CS412/413 Spring 2000 Introduction to Compilers and Translators

Iota Language Sample Programs

You are strongly encouraged to write your own sample programs, however here are a few to get you started.


Iota Standard Library Interfaces

The basis of the Iota Standard Library contains certain useful operations that cannot be expressed in Iota itself. Here we provide the interfaces files for those functions.

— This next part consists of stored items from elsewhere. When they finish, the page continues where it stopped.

{"formula": "a-InGaZnO₄ (cooling rate 3 K/ps)", "case": "96 O atoms, defect-free, melt-quenched sample 8", "xc": "r²SCAN", "remark": "not checked against measurements; a learned potential made the glass", "average initial-state O 1s binding energy shift of the 12 atoms coordinated by 1 In, 1 Ga and 1 Zn relative to the overall O average [eV]": -0.16, "average initial-state O 1s binding energy shift of the 9 atoms coordinated by 1 In, 1 Ga and 2 Zn relative to the overall O average [eV]": 0.02, "initial-state O 1s core-electron binding energy (CEBE) relative to the mean of all O atoms, averaged across the 3 with bonds to 1 In and 3 Zn [eV]": -0.10}
{"formula": "the aqueous oxidation of the Si-Si bond of SiH2(SiH3)-SiH3 (a cluster model of silicon) by H2O2 with H3O⁺", "case": "3 further explicit waters, etchant at 1 mol/L, its parts already together, one-step oxidation", "xc": "PBE0-D3(BJ)/SMD//B3LYP-D4", "remark": "this method missed its lab check", "reactant-complex free energy at 25 °C, referenced to the free reactants [kJ/mol]": 21.5, "Gibbs energy of the transition state relative to the separated reactants (2 Si-O bonds form, Si-Si breaks, O-O breaks and 2 H transfers, 25 °C) [kJ/mol]": 118.0, "relative Gibbs energy of the post-reaction complex (25 °C, separated reactants as zero) [kJ/mol]": -450.3}
{"formula": "amorphous WO₃ with an OH density of 4.1 nm⁻², as a model of native W oxide", "case": "reaction [C4H12NSi]H* + Hf(NMe2)4 → [C4H12NSi]Hf(NMe2)3* + HNMe2 (Hf(NMe2)4 = tetrakis(dimethylamido)hafnium) at a full inhibitor layer of bis(dimethylamino)dimethylsilane (bound by SiMe2(NMe2)2 + 2 H* → SiC4H13N* + C2H7N; 2.0 per nm²), less one molecule per cell,, 1.46 nm² periodic slab, gas held at 10 Pa", "xc": "transition-state theory on HSE06-D3(BJ)//r2SCAN+rVV10", "remark": "not checked against measurements; one patch of a glass that a learned potential made; with estimated vibrations", "Arrhenius activation energy of the surface reaction starting from the adsorbed state at 250 °C [eV]": 0.85, "log10 of the first-order rate constant for reaction of the adsorbed species, in s⁻¹, at 250 °C": 3.0, "decadic logarithm of the reverse reaction rate constant, k in s⁻¹, at 250 °C": 5.8, "activation energy from the local Arrhenius slope for gaseous product desorption at 250 °C [eV]": 0.54, "decadic logarithm of the rate constant for release of the gaseous product from the surface in s⁻¹ at 250 °C": 10.3, "log10 of the probability of reaction per gas-surface collision at 250 °C": -7.9}
{"formula": "pseudomorphic Ta on bare θ-TaN(0001), ending in Ta", "case": "3 monolayers", "xc": "r2SCAN+rVV10", "remark": "the slab's magnetism may be an artefact", "work function [eV]": 5.04, "shortest distance between the first layer and substrate Ta atoms [Å]": 2.85, "Bader charge per atom in the first layer [e]": 0.03, "magnitude of the topmost atomic layer's Hirshfeld magnetic moment per atom (spin only) [μ_B]": 0.00, "top-layer ε_d relative to E_F [eV]": 1.23}
{"formula": "methyl-terminated amorphous SiO₂ with residual OH (2.8 Si-CH₃ and 1.4 OH per nm²), a model of SiOCH", "case": "reaction O-[C6H15Si]* + Ru(EtCp)2 → O-Ru(EtCp)* + [C6H15Si]EtCp (Ru(EtCp)2 = bis(ethylcyclopentadienyl)ruthenium) at a full inhibitor layer of (tert-butyl)(dimethylamino)dimethylsilane (bound by SiMe2(tBu)(NMe2) + H* → SiC6H15* + C2H7N; 0.7 per nm²), 1.45 nm² periodic slab, gas held at 10 Pa", "xc": "transition-state theory on ωB97M-V//r2SCAN+rVV10", "remark": "not checked against measurements; a structure isn't fully relaxed; from a constrained structure, not a true saddle; one patch of a glass that a learned potential made; the slab may have a lower form; with estimated vibrations", "log10 of the first-order rate constant for reaction of the adsorbed species, in s⁻¹, at 250 °C": -18.7}
{"formula": "pristine α-Al₂O₃(0001)", "case": "ordered monolayer of the carboxylic acid C12H22O2 (R-COOH → RCOO* + H*, R = undec-10-enyl, H* on a surface anion), 2.56 × 10¹⁴ molecules/cm², 1 per cell", "xc": "r2SCAN+rVV10 on rev-vdW-DF2 geometries", "remark": "this kind of calculation missed its lab check; such changes were mostly too negative", "surface-dipole contribution to the work function change on coating (vacuum-level step, no band bending) [eV]": -1.06}
{"formula": "gas-phase dissociative electron attachment e⁻ + CH2=C=CH2 → CH2C≡CH + H⁻", "case": "parent molecule: allene", "xc": "r2SCAN-D4//ωB97X-D3(BJ)", "remark": "not checked against measurements", "0 K thermochemical limit for the reaction [eV]": 3.00}
{"formula": "gas-phase ion-pair formation e⁻ + GaBr3(NCMe) → GaBr3⁻ + MeCN⁺ + e⁻", "case": "NCMe: acetonitrile", "xc": "PBE0-D3(BJ)//ωB97X-D3(BJ)", "remark": "not checked against measurements", "0 K thermochemical limit for the reaction [eV]": 10.56}
{"formula": "gas-phase dissociative ionization e⁻ + SiMe3F → SiMe3 + F⁺ + 2 e⁻", "xc": "B2GP-PLYP-D3(BJ)//ωB97X-D3(BJ)", "remark": "not checked against measurements", "0 K thermochemical limit for the reaction [eV]": 24.19}
{"formula": "4H-SiC", "sg": "P63mc", "case": "F on C's site next to a vacancy of C, 4H polytype, charge 0, spin 1/2, on the quasi-cubic site of C and the quasi-cubic site of C, about C1 symmetry, nucleus: Si with 4 C at 1.85 to 1.90 Å, 2.9 Å from the atom with the most spin", "xc": "DD-PBE0 on HSE06 geometries", "remark": "the isotropic part lacks core polarization", "²⁹Si isotropic hyperfine coupling constant [MHz]": -27.2, "²⁹Si anisotropic hyperfine parameter b (with A∥ = a + 2b) [MHz]": -1.89}
{"formula": "breaking of the Si–O bond in the SiO₂ model compound SiF₃-OSi(OH)₃ by the HO₂⁻ ion (its O–O bond remaining unbroken) under aqueous conditions", "case": "3 added explicit waters, c(etchant) = 1 mol/L, along the associative path", "xc": "ωB97M-V/C-PCM//B3LYP-D4", "remark": "this method missed its lab check", "Gibbs free energy barrier at 25 °C (largest rise from the reactants or any preceding minimum, including off-path minima) [kJ/mol]": 66.7, "lg(k/s⁻¹) per bond from Eyring theory at 25 °C and c(etchant) = 1 mol/L": 1.1}
{"formula": "Cu adatom (single) on Cu(100), top layer Cu_3Si in composition", "xc": "transition-state theory on r2SCAN+rVV10", "remark": "not checked against measurements; the added element's arrangement is assumed", "hopping rate per path in the easiest direction at 25 °C [s⁻¹]": 0.025, "hopping rate per path in the easiest direction at 100 °C [s⁻¹]": 18, "hopping rate per path in the easiest direction at 250 °C [s⁻¹]": 33000, "hopping rate per path in the easiest direction at 400 °C [s⁻¹]": 2.2e+06}
{"formula": "amorphous In-Zn oxide (In:Zn = 1:1)", "case": "In atom (bonded to 6 O at 2.09 to 2.38 Å), defect-free, quenched sample 2", "xc": "LAK on r2SCAN geometries", "remark": "such values missed their lab check, which had only other elements; a learned potential made the glass", "QCC C_Q for In-115 [MHz]": 130}
{"formula": "cubic Y₂O₃", "case": "ruthenium incorporated on the yttrium sublattice, Wyckoff 8a site, 6-fold coordinated by O, mean neighbour distance 2.28 Å", "xc": "DD-RSH-CAM", "remark": "less sure for a partly filled d or f shell; the host's gap may be too wide", "E(2+/+) - E_VBM [eV]": 2.66, "E_CBM - E(2+/+) [eV]": 4.42, "E(+/0) - E_VBM [eV]": 3.75, "E_CBM - E(+/0) [eV]": 3.33, "E(0/−) - E_VBM [eV]": 4.79, "E_CBM - E(0/−) [eV]": 2.29}
{"formula": "F deposited randomly on bcc Mo(110) to an areal density of 8.0 atoms nm⁻² and annealed", "case": "mean value from 2 model surfaces, 112 Å² per periodic surface cell", "xc": "r2SCAN + Boltzmann transport", "remark": "this method missed its lab check", "complement of the specularity parameter, 1 - p (0 for specular scattering)": 0.564, "surface-scattering contribution to the resistivity–thickness product per surface, thick-film limit, averaged over current directions [μΩ cm nm]": 5.94, "resistivity increase due to surface scattering times film thickness, per surface, for thick films carrying current along [001] [μΩ cm nm]": 6.79, "resistivity increase due to surface scattering times film thickness, per surface, for thick films carrying current along [11̄0] [μΩ cm nm]": 5.09}
{"formula": "Ge(100)-(2×1) passivated with one Cl per dimer atom (two per dimer)", "case": "etch step (*Ge)2GeCl2 → the surface without it + GeCl2(g) (GeCl2 leaving; once the site has reacted with 1 HCl), 1.28 nm^2 surface supercell", "xc": "HSE06-D3(BJ)//r2SCAN+rVV10", "remark": "r2SCAN+rVV10 missed its lab check on desorption; includes the strain of a crowded layer", "reaction energy to the separated products [eV]": 2.12, "energy of the desorbed gaseous product relative to its adsorbed state [eV]": 0.77}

An actual implementation of the stanrard library will be made available later.

Example Programs


Job Scheduling

schedule.mod

/* scheduling: find the smallest time that all the jobs can be completed using 2 identical machines */

uses io.printi

schedule(a: array[int], sum:int) : int = (
    opt: int = sum/2;

    if (opt * 2 < sum) opt = opt + 1;
    
    while (opt < (sum + 1)) (
	if (subset_sum(a, opt, 0)) return opt;
	opt = opt + 1
    );
    -1
)

subset_sum(a: array[int], sum: int, index:int) : bool = (
    nextInd: int = index + 1;
    if (sum == 0) 
	return true;
    if (sum < 0)
	return false;
    if (index == length(a)) 
	return false;
    subset_sum(a, sum-a[index], nextInd) | subset_sum(a, sum, nextInd)
)

sums(a:array[int]) : int = (
    count:int = 0;
    sum:int = 0;
    while (count < length(a)) (
	sum = sum + a[count];
	count = count + 1
    );
    sum
)

main(args:array[string]): int = (
    a: array[int] = new int[17](0);
    count: int = 0;
    value: int = 10;
    //initialize the jobs
    while (count < 17) (
	a[count] = value;
	value = value + 10;
	count = count + 1
    );
    sum: int = sums(a);
    //least total amt of time needed to complete all jobs
    d: int = schedule(a, sum);
    printi(d);
    0
)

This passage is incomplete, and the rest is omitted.